Pub Date: June 15th, 2000
ISBN: 0-446-52387-9

The recent glut of fiction grounded in American history continues apace with this entertaining second novel from the author of Big Government (1998), purportedly the story of ‘the previously unknown first draft’ of our 18th president's published Memoirs.

Ehrlich's protagonist and narrator is in reality, we're assured, Hiram Ulysses Grant, an underachieving misfit who profited from a tragic accident by appropriating the identity of his much-admired namesake and neighbor—renowned as ‘Useful,’ in contrast to his usurper (locally dubbed ‘Useless’). If you buy this particular stretcher, you'll enjoy Ehrlich's/Useless's vividly detailed re-creations of Grant's serendipitous career at West Point, distinguished service in the Mexican War (a sequence that compares interestingly with Jeff Shaara's Gone for Soldiers, p. 506), business failures and descent into alcoholism, greater military success as Civil War Commander of the Union Army of the Potomac, and postwar tenure as a chief executive hamstrung by widespread graft and `an endless parade of speculators, victimized Negroes, and displaced Indians.’ Ehrlich gives this Grant a marvelously flexible and sardonic colloquial voice, and enlivens his story with briskly retold heroic tales (the campaigns of Shiloh and Vicksburg are especially well depicted).

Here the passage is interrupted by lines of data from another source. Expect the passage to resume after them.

First-principles data

| compound | symmetry | method | result |
|---|---|---|---|
| MgMnP2O7 | P21/c | r2SCAN+U | P–O nearest-neighbor distance 1.50 Å; Mg–O nearest-neighbor distance 1.96 Å; Mn–O nearest-neighbor distance 2.11 Å |
| Ag3CuSe2 | I4132 | r²SCAN | B0 49 GPa |
| NaBa3Gd3Si6O20 | Ama2 | r²SCAN | 3p orbital population per Si atom (occupied states) 0.9; normalized first moment of the occupied Si 3p projected density of states about the VBM -3.78 eV; 2p orbital population per O atom (occupied states) 5.1; normalized first moment of the occupied O 2p projected density of states about the VBM -2.07 eV |
| Rb2Ba2UO6 | C2/m | r²SCAN | valence-band separation Ev1 − Ev2 0.05 eV |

Calculated properties

GaSiGe₂C₃N in Pm was studied in r2SCAN meta-GGA, where its mean electron mass equals 0.36 electron masses.
In₂O₃ in C2/m (at p = 15 GPa) was studied in PBEsol+D3(BJ), where its mean electron mass equals 0.15 electron masses. Measurements on In2O3 (Ia-3) at ambient pressure find an electron mass of 0.3 m_e (crystalline).
Within vdW-DF3-opt2, Ca₃MgO₁₂ in C2 is found to have a mean electron mass of 1.88 electron masses.
Li3NbO4 in I-42m (on the lattice of Li3VO4) was studied in r2SCAN meta-GGA, where its mean electron mass equals 2.93 electron masses.
SrHfGe2O6 in F-43m was studied in r2SCAN+rVV10 (remark: doubtful), where its mean electron mass equals 0.38 electron masses.
Within HSE06+D3, C10H10O4S2 in P-1 (at 4 GPa) is found to have a mean electron mass of 1.26 electron masses.
C₄H₁₆Cl₆N₂Pt in Immm was studied in HSE06+D3(BJ) (remark: doubtful), where its mean electron mass equals 1.50 electron masses.
Within DFT (PBEsol), TlPbI2Br in Pmmm is found to have a mean electron mass of 0.56 electron masses.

There are several fine flinty characterizations, notably that of Grant's military colleague (and perhaps dark other half ?), the foulmouthed, manic-depressive General William T. Sherman. But two grievous errors stand out: Ehrlich's inexplicable decision to portray Abraham Lincoln as a cackling, vainglorious redneck (a blot on the novel barely qualified by Grant's later testimony to Lincoln's greatness), and the several coincidental reappearances, in different circumstances and guises, of ‘the real’ Ulysses S. Grant—and the manner in which this eccentric plot constituent is permitted to jerry-rig the harshly ironic conclusion.

It's still a pretty good book, especially in its lively first half. Ehrlich has invaded Thomas Berger’s territory and emerged (as might be expected) without victory, but without disgracing himself either.